This is a work in progress feedback and pull requests are welcome (search for TODOs, raise an issue, whatever).

The checks are a combination of:

  1. byte-compile-file
  2. checkdoc
  3. package-lint
  4. a license checker (in melpazoid.py)
  5. some elisp checks (in melpazoid.el)

14 are on the MELPA checklist, so you should always try to get those right. In normal circumstances the build will exit with a failure if there is any byte-compile or package-lint `error` leeway is given for any `warning`.

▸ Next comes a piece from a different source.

{"formula": "NbW3S6Se2", "sg": "Imm2", "case": "point defect Mo_{W} (next to 6 S), substitution level 1/6", "xc": "GFN1-xTB (tight binding)", "electronic density of states near the Fermi level (within about 0.4 eV) [states/eV per atom]": 0.445}
{"formula": "Au2AgZn", "sg": "P4/mmm", "case": "(110) face, film thickness 4.2 Å", "xc": "BEEF-vdW", "remark": "doubtful", "electronic density of states near the Fermi level (within about 0.2 eV) [states/eV per atom]": 0.215}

The license checker (4) is currently very crude. The elisp checks (5) are not foolproof, sometimes opinionated, and may raise false positives.

Usage

The best way to use melpazoid is to add it to your CI (GitHub actions, Travis, etc.), but you can also use it locally.

Add it to GitHub actions

The very easiest is if your package is hosted on GitHub. Just run the following from your project root:

mkdir -p .github/workflows
curl -o .github/workflows/melpazoid.yml \
  https://raw.githubusercontent.com/riscy/melpazoid/master/.github/workflows/melpazoid.yml

then edit the file (.github/workflows/melpazoid.yml) and change the values of RECIPE and EXIST_OK to fit. Instructions are in the file.

Add it to a Travis build

If you use Travis, the following is an example .travis.yml that runs melpazoid on a recipe:

language: python
python: ['3.6']
install:
  - git clone https://github.com/riscy/melpazoid.git ~/melpazoid
  - pip install ~/melpazoid
env:
  # NOTE: set EXIST_OK to false if the package is not yet on MELPA:
  - RECIPE='(shx :repo "riscy/shx-for-emacs" :fetcher github)' EXIST_OK=true
script:
  - make -C ~/melpazoid

remembering to modify RECIPE and EXIST_OK accordingly.

Use it locally

You will need Python ≥ 3.6 (and the requests package) and Docker. An image will be built with (hopefully) all of your requirements installed. By default, it will be run with no network access. The output scroll will report any discovered issues.

Test an open MELPA PR

If you've already opened a PR against MELPA, you can use the Makefile.

MELPA_PR_URL=https://github.com/melpa/melpa/pull/6718 make

Test a recipe

If you just have a recipe, you can use the Makefile:

RECIPE='(shx :repo "riscy/shx-for-emacs" :fetcher github)' make

Note the apostrophes around the RECIPE. You can also test a specific branch:

RECIPE='(shx :repo "riscy/shx-for-emacs" :fetcher github :branch "develop")' make

Test a recipe for a package on your machine

Use the Makefile:

RECIPE='(shx :repo "riscy/shx-for-emacs" :fetcher github)' \
    LOCAL_REPO='~/my-emacs-packages/shx-for-emacs' make

Instead of cloning from riscy/shx-for-emacs in this example, melpazoid will use the files in LOCAL_REPO.

Only test a package's licenses

If you only wish to use melpazoid's (very basic) license checks, refer to the following examples:

python3 melpazoid/melpazoid.py --license ../melpa/recipes/magit  # a recipe file
python3 melpazoid/melpazoid.py --license --recipe='(shx :repo "riscy/shx-for-emacs" :fetcher github)'

Run in an unending loop

Just run melpazoid.py directly, or use make by itself.